`Remove` duplicates

A Python list contains duplicate elements. How can we remove them? Some approaches may lead to the elements becoming reordered.

It is possible to use the set built-in—this code is simpler but changes order. To preserve order, we use a for-loop and check a set and append to a new list.

Set built-in

Here we use the set() built in to remove duplicates. This code is simpler, but it may reorder elements in some Python implementations.

Part 1 We convert the string list into a set—and sets must have only unique elements. So this removes duplicates.

Part 2 We convert the set back into a list. In these two conversions, the elements are reordered (sorted).

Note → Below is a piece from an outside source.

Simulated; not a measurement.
{"formula": "PdCm4O7", "space_group": "P-1", "property": "magnetic ground state among collinear orders", "method": {"name": "r²SCAN", "program": "dft", "known_error": "On compounds of Ce, Yb and the actinides in our tests, it told rightly whether a magnet has a net moment or is an antiferromagnet in 29 of 41, and gave moments to 30 of 43 that have no magnetic order."}, "notes": ["The moments are spins alone, and a site's is that within a sphere whose radius is about 0.4 of its atom's shortest bond.", "A label such as Cm1 counts that element's sites, in the structure's order.", "The values with spin–orbit coupling rest on a further run, with no atom moved and the spins started along c. All the others leave it out.", "Nearly all the compounds of Cm from which the hull is built are copies of like elements' compounds, so a missing competing phase is likelier than usual.", "The fillings of the 5f orbitals in these states weren't compared, so some of the difference between them may not be a coupling of the spins.", "The ground state's band edges weren't searched for again with spin–orbit coupling, so its gap with that may be too wide. The ground state's two gaps alone don't show whether spin–orbit coupling has inverted the bands.", "With spin–orbit coupling a gap in r²SCAN is usually too narrow, unless the bands are inverted, so it needn't be nearer the real one than the gap without."], "caution": "Some of these results are doubtful; see the notes after them.", "structure": {"cell": {"a": 6.902, "b": 7.272, "c": 7.896, "alpha": 69.36, "beta": 71.87, "gamma": 84.2}, "sites": [["Pd", "1a", 0, 0, 0], ["Pd", "1b", 0, 0, 0.5], ["Cm", "2i", 0.2086, 0.6276, 0.2844], ["Cm", "2i", 0.2101, 0.6044, 0.7683], ["Cm", "2i", 0.3328, 0.1726, 0.1219], ["Cm", "2i", 0.3629, 0.1432, 0.6446], ["O", "2i", 0.0534, 0.9319, 0.7579], ["O", "2i", 0.1543, 0.415, 0.5949], ["O", "2i", 0.1573, 0.4602, 0.0983], ["O", "2i", 0.2609, 0.8578, 0.4159], ["O", "2i", 0.2955, 0.9273, 0.9938], ["O", "2i", 0.4388, 0.3419, 0.7982], ["O", "2i", 0.4912, 0.2116, 0.3249]], "relaxed_in": "r²SCAN", "starting_structure": "a guess, made by putting other elements into another crystal's structure, with its cell estimated from like compounds, by learned potentials and a fit to DFT's volumes"}, "values": {"magnetic_order": "antiferromagnetic", "kind_of_order_is_decided_in_this_method": true, "net_moment_μB_per_formula_unit": 0.0, "site_moments_μB": {"Cm1": [6.35, -6.35], "Cm2": [6.38, -6.38], "Cm3": [6.3, -6.3], "Cm4": [6.3, -6.3]}, "with_spin_orbit": {"sizes_of_spin_moments_μB": {"Cm": 6.15}}, "without_it_on_the_same_k_points": {"sizes_of_spin_moments_μB": {"Cm": 6.33}}, "list_of_orders": [{"order": "the ground state's order (spins opposed in none of the Cm3–Cm4 pairs at 3.40 Å, all of the Cm4–Cm4 pairs at 3.61 Å, all of the Cm2–Cm3 pairs at 3.62 Å, none of the Cm1–Cm1 pairs at 3.72 Å, none of the Cm1–Cm4 pairs at 4.98 Å, none of the Cm3–Cm4 pairs at 5.05 Å and none of the Cm2–Cm3 pairs at 5.20 Å)", "energy_meV_per_magnetic_atom": -25}, {"order": "spins opposed in all of the Cm3–Cm4 pairs at 3.40 Å, none of the Cm4–Cm4 pairs at 3.61 Å, all of the Cm2–Cm3 pairs at 3.62 Å, none of the Cm1–Cm1 pairs at 3.72 Å, none of the Cm1–Cm4 pairs at 4.98 Å, none of the Cm3–Cm4 pairs at 5.05 Å and none of the Cm2–Cm3 pairs at 5.20 Å", "energy_meV_per_magnetic_atom": -25}, {"order": "spins opposed in all of the Cm3–Cm4 pairs at 3.40 Å, none of the Cm4–Cm4 pairs at 3.61 Å, none of the Cm2–Cm3 pairs at 3.62 Å, all of the Cm1–Cm1 pairs at 3.72 Å, none of the Cm1–Cm4 pairs at 4.98 Å, none of the Cm3–Cm4 pairs at 5.05 Å and none of the Cm2–Cm3 pairs at 5.20 Å", "energy_meV_per_magnetic_atom": -25}, {"order": "spins opposed in none of the Cm3–Cm4 pairs at 3.40 Å, none of the Cm4–Cm4 pairs at 3.61 Å, all of the Cm2–Cm3 pairs at 3.62 Å, all of the Cm1–Cm1 pairs at 3.72 Å, all of the Cm1–Cm4 pairs at 4.98 Å, all of the Cm3–Cm4 pairs at 5.05 Å and all of the Cm2–Cm3 pairs at 5.20 Å", "energy_meV_per_magnetic_atom": -24}, {"order": "parallel spins", "energy_meV_per_magnetic_atom": 0}]}, "ground_state": {"method": "r²SCAN", "program": "dft", "energy_above_hull_meV_per_atom": 3}, "notes_on_the_results": {"notes": ["By their coarse meshes of k-points, the list's energies can be several meV off.", "Spins are parallel out to 3.40 Å, and opposed in all of the Cm4–Cm4 pairs at 3.61 Å and in all of the Cm2–Cm3 pairs at 3.62 Å. The pairs that O bridges at over 140° are Cm–O–Cm at 4.98 to 5.20 Å (159 to 163°), all parallel.", "This is the lowest state found from 48 collinear starts. The list's distances and energies, per Cm, are from rougher runs with fewer k-points, on the structure relaxed from parallel spins. With the full k-points, and relaxed only where that promised a gain, this state lies 25 meV per Cm below parallel spins. Relaxing this order promised next to no gain, so its structure is the one to which the parallel start relaxed. The list leaves out further states, from −24 up.", "At its size, the gap in r²SCAN is typically 20 to 40% too narrow, by our tests, and can be under half the real one."]}}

Important Note how the "fish" is placed before the "bird" in the resulting list—set() reorders elements.

# Our input list.
values = ["bird", "bird", "fish"]

# Part 1: convert to a set.
set = set(values)

# Part 2: convert the set back into a list.
result = list(set)
print(result)
['fish', 'bird']

Def example

We introduce the remove_duplicates method. It receives a list and loops over its values. It maintains 2 collections: an output list and a set.

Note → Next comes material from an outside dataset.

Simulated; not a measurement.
{"formula": "HgCd3Te4", "space_group": "P-4m2", "property": "point defect", "of": {"defect": "Li on Cd's site", "site": ["Cd", "1d", 0, 0, 0.5]}, "method": {"name": "HSE06 supercell at one k-point, with the atoms held where r²SCAN+rVV10 left them after a search in PBEsol, and corrected for its size", "program": "VASP 6.6.1, with our DFT code for the band gap and the permittivities, and pydefect 0.10.1 for the correction", "known_error": "Only two deep acceptors' levels were checked, which were 0.06 and 0.13 eV deeper than measured."}, "notes": ["Only the nearest neighbours are listed, so longer bonds may be left out.", "A shallow level's depth isn't the hybrid's own, since the model takes its mass and permittivity from the study in r²SCAN.", "The remaining notes are on the crystal's structure and ground state.", "The ground state's two gaps alone don't show whether spin–orbit coupling has inverted the bands.", "Without spin–orbit coupling, a narrow gap in r²SCAN+rVV10 of a compound of Sb, Te, Hg or Tl can be too wide as well as too narrow.", "With spin–orbit coupling a gap in r²SCAN+rVV10 is usually too narrow, unless the bands are inverted, so it needn't be nearer the real one than the gap without."], "caution": "Some of these results are doubtful; see the notes after them.", "values": {"host_band_gap_eV": 1.11, "stable_charges": [0, -1], "transition_levels": [{"charges": "0/-1", "above_valence_band_eV": 0.03, "below_conduction_band_eV": 1.08, "kind": "shallow acceptor"}]}, "structure": {"cell": {"a": 4.611, "c": 13.03}, "sites": [["Hg", "1a", 0, 0, 0], ["Cd", "1d", 0, 0, 0.5], ["Cd", "2f", 0.5, 0.5, 0.2501], ["Te", "2g", 0, 0.5, 0.1256], ["Te", "2g", 0, 0.5, 0.625]], "relaxed_in": "r²SCAN+rVV10", "starting_structure": "a calculated one from the Alexandria database"}, "ground_state": {"method": "r²SCAN+rVV10", "program": "our DFT code", "energy_above_hull_meV_per_atom": 3, "magnetic_order": "none"}, "notes_on_the_results": {"notes": ["Charges from +1 to −1 were calculated, in a supercell of 48 atoms whose images lie 10.3 Å apart. There, at one mean-value k-point, away from Γ, VASP relaxed nine defect structures with PBEsol, and then, with r²SCAN+rVV10, the best at each charge that the defect held. A relaxation stops, often at its first step in the second functional, once it is predicted to gain under 4 meV more in the first or 8 meV in the second, and that gain is counted. One that runs out of steps may have up to 50 meV left. The size correction (after Kumagai and Oba) uses a static permittivity of 12.3 to 13.4 by axis. Of two sites it is on the one that is lowest at a charge of −1, by 0.00 eV in PBEsol. Its other charges were started only there, and on another site its levels may differ.", "VASP then ran HSE06 on two of the defect's structures and on the perfect cell, with the atoms held. Those are the states that were stable in r²SCAN or might become so, and the hybrid hasn't tested any other charge. The valence-band top is the perfect cell's highest level, moved by r²SCAN's step from its k-point to the true top, and the gap of 1.1 eV is HSE06's by our DFT code. These values leave out spin–orbit coupling, which narrows the ground state's gap by 0.25 eV.", "As the Fermi level rises through the gap, the defect's charge goes from 0 to −1. (0/−1) is shallow: no deeper state of its hole was found, and a hydrogen-like model with a calculated band mass of 0.4 free-electron masses binds it by roughly 0.032 eV. No positive state was found to be stable in the gap.", "Counting from the valence-band top, the study from r²SCAN+rVV10's energies, in the same gap, has (0/−1) shallow, about 0.032 eV from the valence-band top by a hydrogen-like model.", "At a charge of −1, it has 4 Te at 2.74 Å, where Cd had 4 Te at 2.82 Å.", "In HSE06 some of the charge is in a band at a charge of 0, so that state is left out.", "These further numbers aren't settled. A state at a charge of 0 isn't counted, since some of the charge is in a band. If it is counted, then by HSE06's own states, at 0 and −1, (0/−1) lies 0.02 eV above the valence-band top. The energy of so spread a hole depends on the cell. At its one k-point, the perfect crystal's highest filled level lies 0.19 eV below the valence-band top, and the hole gains up to 0.08 eV by exchange with itself."]}, "run_times": {"this_property": ["Our DFT code, r²SCAN single point, 2 runs (8 atoms): 8 s (32 k-points) and 12 s (128 k-points) on 4 vCPUs (AMD EPYC).", "Our DFT code, r²SCAN single point with band energies, 3 runs (8 atoms): from 11 s (100 k-points, bands at 3 k-points) to 29 s (100 k-points, bands at 63 k-points) on 4 vCPUs (AMD EPYC), summing to 52 s.", "Our DFT code, HSE06 single point (8 atoms, 50 k-points): 45 s on 16 vCPUs (AMD EPYC).", "Our DFT code, r²SCAN DFPT Γ-point phonons, permittivity and Born charges with their ground state (8 atoms, 128 k-points, further k-points of its own for the field's response): 83 s on 16 vCPUs (AMD EPYC).", "pydefect, finite-size charge corrections, 9 runs: 2 to 3 s each on 4 vCPUs (Intel Xeon), summing to 20 s.", "Its runs, timed or not, include those on the perfect crystal, and the semilocal search for the defect's structures."]}}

Info The set, seen, tracks which elements have already been encountered. Sets have only unique elements.

So We append elements to our list that have not been seen yet. This means all duplicates are removed, but ordering is not affected.

def remove_duplicates(values):
    output = []
    seen = set()
    for value in values:
        # If value has not been encountered yet,
        # ... add it to both list and set.
        if value not in seen:
            output.append(value)
            seen.add(value)
    return output

# Remove duplicates from this list.
values = [5, 5, 1, 1, 2]
result = remove_duplicates(values)
print(result)
[5, 1, 2]

Has duplicates

This code checks a list for duplicates, but does not remove anything. It uses a nested loop. The inner for-loop only checks the following elements, not the preceding ones.

Note This could be a performance disaster on extremely large collections. But for small things, it is effective.

Note 2 For large collections, using a set or dictionary to check for duplicates is a better option.

def has_duplicates(values):
    # For each element, check all following elements for a duplicate.
    for i in range(0, len(values)):
        for x in range(i + 1, len(values)):
            if values[i] == values[x]:
                return True
    return False

# Test the has_duplicates method.
print(has_duplicates([10, 20, 30, 40]))
print(has_duplicates([1, 2, 3, 1, 2]))
print(has_duplicates([40, 30, 20, 40]))
print(has_duplicates(["cat", "dog", "bird", "dog"]))
print(has_duplicates([None, 0, 1, 2]))False
True
True
True
False

Benchmark, has duplicates

Should we ever check before removing duplicates? On a six-element list, we test the performance of has_duplicates.

Version 1 This version of the code checks to see if duplicates exist in the list before removing them.

Version 2 Here we just remove duplicates immediately, without checking to see if any duplicates exist.

Result For a six-element list with no duplicates, using nested for-loops to check was faster than using the set built-in.

However This test assumes no duplicates are ever found. This is a worthwhile optimization if duplicates are rare and lists are small.

import time

def has_duplicates(values):
    # Same as above example.
    for i in range(0, len(values)):
        for x in range(i + 1, len(values)):
            if values[i] == values[x]:
                return True
    return False

# Contains no duplicates.
elements = [100, 200, 300, 400, 500, 600]

print(time.time())

# Version 1: test before using set.
for i in range(0, 10000000):
    if has_duplicates(elements):
        unique = list(set(elements))
    else:
        unique = elements

print(time.time())

# Version 2: always use set.
for i in range(0, 10000000):
    unique = list(set(elements))

print(time.time())1420055657.667
1420055657.838    has_duplicates: 0.171 s  [PyPy]
1420055658.061    set, list:      0.223 s

Some notes

Programs often can do the same thing in different ways. Some approaches may be more efficient. Others may be more concise or easy to read.

A review

We removed duplicates from lists. For removing duplicates from a list, a custom method may be needed to retain ordering of elements.